Thursday 13 February 2014

Nokia's Android Phone Turns Into A Reality and Is Coming This Month

It has come to pass; what was once an impossibility is now inching closer to reality. The Wall Street Journal reported that Nokia's Android Phone will be officially unveiled at Mobile World Conference towards the end of the month. Nokia already has a scheduled press conference. The device is code-named 'Normandy' and set to launch at the Mobile World Conference. Normandy won't be running the standard Android OS with Google Mobile Services, instead, it will run on a forked version of Android where Nokia will integrate Microsoft Services into the OS, and will also have a separate app store which will feature some of the existing Android app catalogue. The handset is reported to launch as the "Nokia X", and will feature a Windows Phone-like UI also inspired by Nokia's previous phone operating systems.
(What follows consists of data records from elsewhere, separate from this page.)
Formula  Symmetry  Theory  Estimated VBM–CBM gap [eV]
KMnSn3Mo4O19  P21/c  ML-r2SCAN+U  0.97
La4ZrSi3  P-31m, #162  ML-DFT (PBEsol)  0.00
Ta2Ga2Co4Ni3Pt8  C2, #5  ML-r2SCAN meta-GGA  0.00
Zr5Al  Cmmm, #65  ML-r2SCAN meta-GGA  0.00
Si2NbFe3  P4/mmm, #123  ML-r2SCAN meta-GGA  0.00
Ni2Mo2Pd3Ru  P4/mmm  ML-revTPSS  0.00
Y6Rh2Sn  Immm, #71  ML-r2SCAN meta-GGA  0.00
Ba2Ra2Al3Ge  I4/mmm  ML-r2SCAN meta-GGA  0.00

The ML-estimated out-of-plane lattice constant associated with NdCu1.28Al0.72 [#194] is 6.53 ångströms. The ML-estimated out-of-plane lattice constant associated with Cs2RbZnF6 [#166] is 16.50 ångströms.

Output of a DFT surrogate for real and hypothetical materials:

With ML-r²SCAN with spin–orbit coupling, we obtain for Zn14AuInS16 [I-42m] a CB spin-splitting coefficient α of 0.069 eV Å. With ML-r²SCAN with spin–orbit coupling, we obtain for monoclinic Bi2AcCs3Te6 [No. 12] a CB spin-splitting coefficient α of 0.000 eV Å. With ML-r²SCAN with spin–orbit coupling, we obtain for Mg2(AsO4)(OH) [Pnnm] a CB spin-splitting coefficient α of 0.000 eV Å. Calculations on monoclinic C4H6B12Ti2I12N2 [No. 12] with ML-r²SCAN with spin–orbit coupling yield a CB spin-splitting coefficient α of 0.000 eV Å. With ML-r²SCAN with spin–orbit coupling, we obtain for monoclinic Hg2Ba2P3 [No. 12] a CB spin-splitting coefficient α of 0.000 eV Å. Calculations on monoclinic Y2NH3 [No. 6] with ML-r²SCAN with spin–orbit coupling yield a CB spin-splitting coefficient α of 0.076 eV Å. Calculations on triclinic C12H15ClN2OMn [No. 2] with ML-r²SCAN with spin–orbit coupling yield a CB spin-splitting coefficient α of 0.000 eV Å. Calculations on monoclinic Tl2SHCl [No. 11] with ML-r²SCAN with spin–orbit coupling yield a CB spin-splitting coefficient α of 0.000 eV Å. Calculations on rhombohedral Cs2N2S [No. 166] with ML-r²SCAN with spin–orbit coupling yield a CB spin-splitting coefficient α of 0.000 eV Å. Calculations on orthorhombic K2PO3Cl [No. 62] with ML-r²SCAN with spin–orbit coupling yield a CB spin-splitting coefficient α of 0.000 eV Å. Calculations on orthorhombic Rb2PH [No. 62] with ML-r²SCAN with spin–orbit coupling yield a CB spin-splitting coefficient α of 0.000 eV Å. With ML-r²SCAN with spin–orbit coupling, we obtain for Ta5H7Br3OS2 [P-1] a CB spin-splitting coefficient α of 0.000 eV Å.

Applications such as Twitter, Facebook, Skype, Vine and BBM are said to run on the OS, although with a separate app store - similar to Amazon's version of Android used on Kindle devices. The phone, according to leaked images will have the stylish look similar to that of the Lumia devices (including the vibrant colours) The phone is also rumored to be low end, running on 512 MB of RAM and 4 GB of internal storage. This is actually a "sandwich" strategy on Nokia's part, with the top services and the bottom hardware from Nokia/Microsoft, and the middle platform layer being Android. Normandy has some real potential. Let's see how this works out.